Autograd.grad computation time becomes longer and longer

Hi dear community, I want to post a question about autograd.

Here are my functions:

def gradients(net, inputdata):
    inputs_res = inputdata.clone()
    outputs_res = net(inputs_res)
    gradients = autograd.grad(outputs=outputs_res, inputs=inputs_res,
                              grad_outputs=torch.ones(outputs_res.size()),
                              create_graph=True, retain_graph=True, only_inputs=True)[0]
    return gradients

def nn_sym4(x0, y0, h, net):
    gamma1 = torch.Tensor(np.asarray(1 / (2 - 2**(1/3)))).reshape(-1,1)
    gamma2 = torch.Tensor(1 - 2 * gamma1)
    x, y = x0, y0
    x, y = nn_verlet(x, y, h * gamma1, net)
    x, y = nn_verlet(x, y, h * gamma2, net)
    x, y = nn_verlet(x, y, h * gamma1, net)
    return x, y

def nn_verlet(x0, y0, h, net):
    a = time.time()
    xy0 = torch.cat((x0, y0), dim = 1)
    b = time.time()
    print('cat1:',b-a)
    retx = xy0[:,0:2].reshape(-1,2) +  (gradients(net, xy0)[:,2:4].reshape(-1,2))* h / 2.0
    c = time.time()
    print('grad1:',c-b)
    pv1 = torch.cat((retx, xy0[:,2:4].reshape(-1,2)), dim = 1)
    d = time.time()
    print('cat2:',d-c)
    rety = xy0[:,2:4].reshape(-1,2) - (gradients(net, pv1)[:,0:2].reshape(-1,2)) * h
    e = time.time()
    print('grad2:',e-d)
    pv2 = torch.cat((retx, rety), dim = 1)
    f = time.time()
    print('cat3:',f-e)
    retx = retx + (gradients(net, pv2)[:,2:4].reshape(-1,2)) * h / 2.0
    g = time.time()
    print('grad3:',g-f)
    return retx, rety

def generate_data(neth, pos_t0, vel_t0, batch_size, NT):
    pos, vel = autograd.Variable(torch.Tensor(pos_t0.clone()), requires_grad=True),autograd.Variable(torch.Tensor(vel_t0.clone()), requires_grad=True)
    for t in range(NT):
        pos, vel= nn_sym4(pos, vel, dt, neth)
    return pos_g, vel_g

When I run generate_data(), I found it really slow to compute “nn_sym4()”, because as the number of iteration grows, the function gradients() needs more and more time.
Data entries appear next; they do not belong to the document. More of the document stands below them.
Computed values

atomic Cl adsorbed on hydroxylated monoclinic ZrO2(-111), with 4.5 bridging OH per nm², coverage 0.75 per nm² by r²SCAN+rVV10 (remark: not checked against measurements) -> adsorption energy (negative if bound) -1.59 eV, adsorption energy (against half a free Cl2 molecule) -0.28 eV
amorphous HfO2 with 6.7 OH per nm², full inhibitor layer of pyridine (bound by pyridine → pyridine*), 1.19 nm² cell, 1.7 molecules per nm² by optB88-vdW//r²SCAN+rVV10 (remark: r2SCAN+rVV10 missed its lab check on layers' densities and losses; one more molecule would fit; one patch of a glass that a learned potential made; this layer may not form) -> mean reaction energy per molecule -1.16 eV, reaction energy of putting back the most weakly held molecule -0.91 eV
vitreous HfAl2O5, reaction Al-O + H2O → Al-OH + H-O of one molecule with one Al-O bond, at one 1.71 Å bond picked for a low transition state, with the attacked Al bonded to 4 O, and the leaving O to 2 Al and 1 Hf at angles of 123° and 128° to the bond by r²SCAN+rVV10 (remark: not checked against measurements; a learned potential made the glass; other bonds change too; the search is unsure in glasses with a metal) -> energy of the molecule beside the bond before it reacts (relative to the free gas and the empty glass) -0.48 eV
Zr at the fcc Cu Σ5 (310)[001] symmetric tilt GB, substituting for Cu 2.7 Å from the boundary plane, one solute atom per 0.81 nm² by DFT (r2SCAN) (remark: this method missed its lab check) -> segregation energy from a substitutional site in bulk Cu (negative if bound) -0.31 eV
the reaction Ru(C6H6)(chd)(g) + 5 CH3CH2OH(g) → Ru(s) + 5 CH3CHO(g) + 6 C2H4(g), chd: 1,3-cyclohexadiene by optB88-vdW//rev-vdW-DF2 (remark: this method missed its lab check, putting depositions too far uphill) -> electronic reaction energy 4.36 eV, reaction free energy with each gas at 1 bar (200 °C) -0.67 eV, reaction free energy with each gas at 1 bar (300 °C) -1.56 eV, reaction free energy with each gas at 1 bar (400 °C) -2.45 eV
layered hexagonal GaN doped with 25 cat% Er, held flat, stress-free, one quasi-random Ga36Er12N48 cell by DFT (PBEsol) (remark: the same calculation in HSE06 missed its lab check; 4f levels left out) -> calculated band gap (counting any defect levels) 1.1 eV
reduced-density amorphous InGaZnO4 (ρ = 4.75 g cm⁻³), In atom (neighbours O at 2.10, 2.12, 2.15, 2.16, 2.23 and 2.56 Å; nearest metal Ga at 3.09 Å; 2.56 Å from the defect) at interstitial H (charge +1; as a hydroxyl; nearest metals Zn at 2.5 Å, In at 2.6 Å, Zn at 2.6 Å, In at 2.8 Å and In at 3.0 Å) by DFT (r2SCAN) (remark: not checked against measurements; a learned potential made the glass; without the cell's charged background, about 0.2 eV higher per unit of positive charge; with the core hole its sign may differ) -> initial-state In 1s binding-energy shift (relative to its element's mean in the defect-free film) 0.34 eV, initial-state In 1s binding-energy shift (relative to the same atom without the defect) 0.58 eV
amorphous In-Ga-Zn oxide (In:Ga:Zn = 1:3:6), O atom (of a hydroxyl; neighbours Zn at 2.04 Å (which has 5 O), Zn at 2.05 Å (4 O), Ga at 2.11 Å (5 O); H at 0.974 Å; 0.97 Å from the defect) at interstitial H (charge -1; as a hydroxyl; nearest metals Zn at 2.5 Å, Zn at 2.6 Å, Zn at 2.7 Å, Ga at 2.8 Å and Ga at 2.8 Å) by DFT (r2SCAN) (remark: not checked against measurements; a learned potential made the glass; metals trap two of the electrons, and in HSE06 such forms are almost never as stable as charge +1; without the cell's charged background, about 0.2 eV higher per unit of positive charge; with the core hole its sign may differ) -> initial-state O 1s binding-energy shift (relative to its element's mean in the defect-free film) 0.85 eV, initial-state O 1s binding-energy shift (relative to the same atom without the defect) 1.05 eV
NiAl [Pm-3m], free-standing 1.29 nm thick (100) film, 9 atomic layers, both faces Al-terminated, with 6.1 F atoms/nm² adsorbed in an ordered layer on the top face, 300 K, current along [011] by RPBE on rescaled r²SCAN geometries (remark: not checked against measurements) -> ballistic conductance per width 16.4 G₀/nm, ballistic conductance per cross-sectional area 0.968 ×10¹⁵ S/m², ratio to the bulk's ballistic conductance per area 0.971, ratio to the bulk's conductivity (at the same constant relaxation time) 0.887, ratio to the clean film's ballistic conductance (along the same crystal direction) 1.01
amorphous In-Ga-Zn oxide (In:Ga:Zn = 3:1:1), O atom (neighbours Ga at 1.88 Å (which has 4 O), Zn at 2.04 Å (3 O), In at 2.12 Å (5 O), Zn at 2.15 Å (5 O); 2.56 Å from the defect) at an O vacancy (charge 0; the missing O was bonded to 2 In and 2 Zn; nearest metals In at 1.8 Å, Zn at 2.0 Å, Zn at 2.1 Å, In at 2.4 Å and Zn at 3.2 Å) by HSE06 on r²SCAN geometries (remark: such values missed their lab check; a learned potential made the glass) -> quadrupole coupling C_Q of ¹⁷O 2.75 MHz, field-gradient asymmetry η 0.63
clean Mo(110), reaction Mo(CO)6 → Mo(CO)5* + CO* at a full inhibitor layer of methanethiol (bound by MeSH → CH3S* + ½ H2; 7.8 per nm²), 1.54 nm² cell, gas at 10 Pa by transition-state theory on r²SCAN+rVV10 (remark: not checked against measurements; a by-product's leaving isn't counted; from a constrained structure, not a true saddle; the product can fall back, so it assumes a further step that takes 1 s; with estimated vibrations) -> log10 of the net rate per site in s⁻¹, ignoring competing reactions (150 °C) -21.1, log10 of the net rate per site in s⁻¹, ignoring competing reactions (250 °C) -20.0, log10 of the net rate per site in s⁻¹, ignoring competing reactions (350 °C) -19.2
amorphous In-Ga-Zn oxide (In:Ga:Zn = 10:1:1), O atom (bonded to 4 In; 3.02 Å from the defect) at interstitial H (charge -1; as a hydroxyl; nearest metals In at 2.4 Å, In at 2.5 Å, In at 2.5 Å, In at 2.6 Å and In at 3.1 Å) by DFT (r2SCAN) (remark: not checked against measurements; a learned potential made the glass; it may ionize in a larger cell; metals trap two of the electrons, and in HSE06 such forms are almost never as stable as charge +1; includes a lasting rearrangement of the glass; without the cell's charged background, about 0.2 eV higher per unit of positive charge; with the core hole its sign may differ) -> initial-state O 1s binding-energy shift (relative to its element's mean in the defect-free film) 0.14 eV, initial-state O 1s binding-energy shift (relative to the same atom without the defect) 0.00 eV
β-Si3N4 [P63/m], interstitial O next to interstitial O, charge -2, on the N site with 3 Si at 1.73 to 1.74 Å, atom: N with 1 N at 1.45 Å and 2 Si at 1.67 to 1.90 Å, part of the defect by HSE06 ΔSCF on r²SCAN geometries (remark: such values missed their lab check) -> core-level N 1s binding-energy shift (relative to the mean over N's sites in the perfect crystal) -1.32 eV
elementary step SiH2Br2* → SiHBr2* + H* on Si-terminated MoSi2(10-11) (hexagonal phase) by harmonic transition-state theory on r²SCAN+rVV10//rev-vdW-DF2 (remark: the same calculation in rev-vdW-DF2 missed its lab check on barriers; the saddle is mainly another motion than the bond's breaking; further bonds break past the saddle) -> log10 of the forward rate constant in s⁻¹ (200 °C) 9.7, log10 of the forward rate constant in s⁻¹ (300 °C) 10.1, log10 of the forward rate constant in s⁻¹ (400 °C) 10.4, log10 of the reaction probability per collision from the gas (300 °C) -2.2
regular Al-O bond near the interface of Al2O3 on Ga-terminated GaAs(001), 1.2 Å into the amorphous Al2O3 from interface 1, the upper cation-terminated (001) face of GaAs against Al2O3, total charge 0, reaction: Al-O + HF → Al-F + H-O by DFT (r2SCAN) (remark: one path at one site in one model; the bonds that change differ from those named; may include a change elsewhere in the stack; not checked against measurements) -> energy of the transition state relative to the neutral site alone and HF in the gas 0.63 eV, energy of the final state relative to the neutral site alone and HF in the gas -0.95 eV
gas-phase DEA reaction Si(SiH3)F3 + e⁻ → Si(SiH3)F2⁻ + F by r²SCAN-D4//ωB97X-D3(BJ) (remark: not checked against measurements) -> thermochemical threshold energy at 0 K 4.90 eV
4H-silicon carbide [P6_3mc], C-site F, 4H polytype, hexagonal (h) C site, charge -1, F relaxed off the site, no free-carrier scattering, 1e20 defects/cm³, 300 K, relaxation-time approximation by HSE06 (partly with r²SCAN force constants) + T-matrix and Boltzmann transport (remark: the same calculation in r2SCAN missed its lab check on dopants that give free carriers; the defect's scattering is probably a little low; from a small supercell, whose images affect the defect strongly) -> phonon frequency (below which 50% of the heat is carried) 2.4 THz, phonon mean free path (below which 50% of the heat is carried) 2900 nm
CaF2 [Fm-3m], Ti on Ca's site, with the pure elements as reservoirs by hybrid DFT (HSE06) (remark: a hybrid suits this metal reservoir poorly; not checked against measurements) -> formation energy with Fermi level in mid gap 1.32 eV, most stable charge with Fermi level in mid gap 1 e, formation energy with Fermi level at valence band top (charge +2) -7.18 eV, formation energy with Fermi level at valence band top (charge +1) -3.40 eV, formation energy with Fermi level at valence band top (charge 0) 2.55 eV, formation energy with Fermi level at valence band top (charge -2) 21.22 eV
bare RuAl(110), surface Ru atom (bonded to 6 Al and 4 Ru, and to 3 C and Ru of the adsorbate; 0.4 Å above the adsorbate-free surface's top heavy atom) beside reacted (benzene)(1,3-cyclohexadiene)ruthenium (split into C12H13Ru (on Al and Ru) and H (on Ru)), coverage 1.00 per nm² by r²SCAN+rVV10 (remark: other products may be lower) -> shortest bond length Ru-Al 2.58 Å, longest bond length Ru-Al 2.84 Å, shortest bond length Ru-Ru 2.95 Å, longest bond length Ru-Ru 3.24 Å, shortest bond length Ru-C (to the adsorbate) 2.14 Å, longest bond length Ru-C (to the adsorbate) 2.43 Å
CH3C(C)CH3 adspecies on the Si termination of TaSi2(10-12) by optB88-vdW//rev-vdW-DF2 (remark: the same calculation in rev-vdW-DF2 missed its lab check) -> formation energy (against CH4(g) and H2(g)) 2.82 eV
electron-impact cracking of SnF4(OH2) gas to SnF4⁺ + H2O + 2e⁻ by PBE0-D3(BJ)//ωB97X-D3(BJ) (remark: not checked against measurements) -> thermochemical threshold energy at 0 K 14.52 eV
loss of a C atom from CCHC* to the Ir(111) surface, leaving CHC* + C* by rev-vdW-DF2 -> C-C distance in the transition state (breaking bond) 2.21 Å, magnitude of the transition state's imaginary frequency (rigid slab) 326 cm-1, net Bader charge on the adsorbate in the transition state -0.74 e, zero-point correction to the forward barrier -0.10 eV
gas-phase dissociative ionization e⁻ + Sn(OtBu)3 → Sn(OtBu)2 + OtBu⁺ (rearranged) + 2 e⁻ by PBE0-D3(BJ)//ωB97X-D3(BJ) (remark: not checked against measurements) -> thermochemical threshold energy at 0 K 7.31 eV
Ti-N cleavage by Cl⁻(aq) in Ti(OH)3-NHTi(OH)3 (oxidized Ti nitride surface, cluster model), 3 further explicit waters, etchant at 1 mol/L, a path on which the metal first binds the new group by LC-ωPBE-D3(BJ)/SMD//B3LYP-D4 (remark: this method missed its lab check; the change with temperature is unreliable; a lower path may exist; the metal has fewer neighbors than in many solids, so may react far more easily than its film; the metal may hold too few waters; ωB97M-V's barriers on metals are below measured ones; forms with a further bridge, which can be much lower, were left out) -> log10 of the Eyring rate per bond in s⁻¹ (80 °C, 1 mol/L of etchant) -4.7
Calculated properties

1. InAlTe3 (100) surface [P21/c], 12.4-Å-thick slab: HSE06 hybrid DFT theoretical electronic band gap 1.69 eV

Simulation summary

Calculations on one impact of a neutral 25 eV He atom on adsorbate-free W(100) (incident along the normal, on a line that passes 1.18 Å from W at the top and 1.37 Å from W 1.5 Å below the top, slab at 0 K, at the moment of the greatest force on the projectile) with r2SCAN+rVV10 on r2SCAN geometries (remark: not checked against measurements; one trajectory, not a mean) yield a P.E. w.r.t. the resting slab and a non-interacting projectile of 20.06 eV.

Calculations on one impact of a neutral 6.8 eV Xe atom on adsorbate-free Pt(111) (incident at 30° from the normal, on a line that passes 1.76 Å from Pt at the top and 1.02 Å from Pt at the top, slab at 0 K, at the moment of the greatest force on the projectile) with RPBE on r2SCAN geometries (remark: not checked against measurements; one trajectory, not a mean) yield a P.E. w.r.t. the resting slab and a non-interacting projectile of 3.33 eV.

With r²SCAN, we obtain for one impact of a neutral 5 eV Cl atom on bare Si(100), with buckled dimers (p(2×2)) (incident along the normal, aimed at a point 0.1 Å from the highest Si atom, on a line that passes 0.10 Å from Si at the top and 1.82 Å from Si 1.4 Å below the top, slab at 0 K, at the moment of the greatest force on the projectile) (remark: not checked against measurements; one trajectory, not a mean) a P.E. w.r.t. the resting slab and a non-interacting projectile of 0.25 eV.

Calculations on one impact of a neutral 50 eV Ar atom on m-HfO$_{2}$($\bar{1}$11) fluorinated to 18.3 F atoms/nm² (incident along the normal, aimed at a point 0.1 Å from the middle of the widest gap between the top atoms, on a line that passes 1.73 Å from F 1.0 Å above the top and 1.85 Å from F 0.3 Å above the top, slab at 0 K, at the moment of the greatest force on the projectile) with PBEsol on r2SCAN geometries (remark: not checked against measurements; one trajectory, not a mean) yield a P.E. w.r.t. the resting slab and a non-interacting projectile of 35.15 eV.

DFT results

RPBE//r²SCAN+rVV10 run on otherwise H-covered Si(001)-(2×1) with SB steps (nonrebonded), reaction AsH2* + H* → AsH* + H2(g) (elimination from an adsorbed fragment; the group's H leaves with the other site's H, and its As atom bonds to that site) at two neighbouring atoms of a step's edge (Si-AsH2 and Si-H), A = 4.73 nm² per surface cell (remark: not checked against measurements) finished: activation barrier from the start of the path = 1.91 eV, E_a,rev (from adsorbed products) = 1.22 eV
ωB97M-V//r²SCAN+rVV10 with a CCSD(T) cluster correction run on amorphous SiO2 surface with an OH density of 4.1 nm⁻², reaction O-H* + O-ZrCl3* → (O)2ZrCl2* + HCl (later ligand exchange; following O-H* + ZrCl4 → O-ZrCl3* + HCl; the grafted Zr is bonded to one O and one OH of the surface), A = 1.45 nm² per surface cell (remark: r2SCAN+rVV10 missed its lab check on barriers; a higher saddle may lie on the way; one patch of a glass that a learned potential made; the saddle may be that of another motion) finished: ΔE‡ = 0.57 eV, E_a,rev (from adsorbed products) = 0.02 eV, energetic span δE, max(E_j − E_i) with state j after state i, desorption included = 0.80 eV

First-principles data

Q: What does r²SCAN give for Pt5Tl [#65]?
A: The enthalpy of formation is -0.02 eV atom⁻¹.

Task: estimate the r2SCAN+D3(BJ) result for 4Hb-TaS2.
Answer: lowest zone-center optical phonon frequency (negative if imaginary) 19.43 cm^-1

Q: What does GFN1-xTB (tight binding) give for Al3PAs2 [#44]?
A: The lowest zone-center optical phonon frequency (negative if imaginary) is 67.68 cm^-1.

Q: What does HSE06 give for Ag4Al [Immm]?
A: The enthalpy of formation is -0.03 eV atom⁻¹.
Simulation summary

Q: What does MACE-MPA-0+D3(BJ) (machine-learned potential) give for CsRbVF2Br4 in I-4m2 (remark: doubtful: it relaxed to a cell whose proportions differ from the given one's by over 8%)?
A: The max. Γ phonon freq. (computed cell) is 622.9 cm-1 and the enthalpy of mixing ΔH_mix from the I4/mmm end members Rb2VF2Br4 and Cs2VF2Br4 is 2.469 meV/atom.

Q: What does PET-OMat-S (machine-learned potential) give for NiAg7Al8 in Pm-3m?
A: The max. Γ phonon freq. (computed cell) is 264.9 cm-1.

Q: What does SevenNet-0 (machine-learned potential) give for MnV2Co6Ge3 in Immm?
A: The max. Γ phonon freq. (computed cell) is 260.2 cm-1.

Q: What does MACE-MPA-0 (machine-learned potential) give for AgAuLiPO4 in I-4?
A: The max. Γ phonon freq. (computed cell) is 890.2 cm-1.

Task: estimate the SevenNet-0 (machine-learned potential) result for V6MoMn in Cmmm.
Answer: max. Γ phonon freq. (computed cell) 231.8 cm-1

Task: estimate the MACE-MPA-0+D3(BJ) (machine-learned potential) result for Pb3Sc4O9 in R-3m.
Answer: max. Γ phonon freq. (computed cell) 718.2 cm-1

Task: estimate the PET-OMat-S (machine-learned potential) result for La3Ni2N3SbP in Cmcm.
Answer: max. Γ phonon freq. (computed cell) 735.9 cm-1 and enthalpy of mixing ΔH_mix from the I4/mmm end members La3Ni2N3P2 and La3Ni2N3Sb2 10.41 meV/atom

Task: estimate the PET-OMat-S (machine-learned potential) result for La2SeS in P4/mmm.
Answer: max. Γ phonon freq. (computed cell) 219.2 cm-1 and enthalpy of mixing ΔH_mix from the Fm-3m end members LaS and LaSe 19.65 meV/atom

I guess it is because I use too many autograd()? So the graph is accumulated to bigger and bigger? Or is here anyway to make the process quicker. I tried to release the graph but failed, and make grad as 0 doesn’t work either.

Thanks!

I guess this might be the case as you are using retain_graph=True in your code.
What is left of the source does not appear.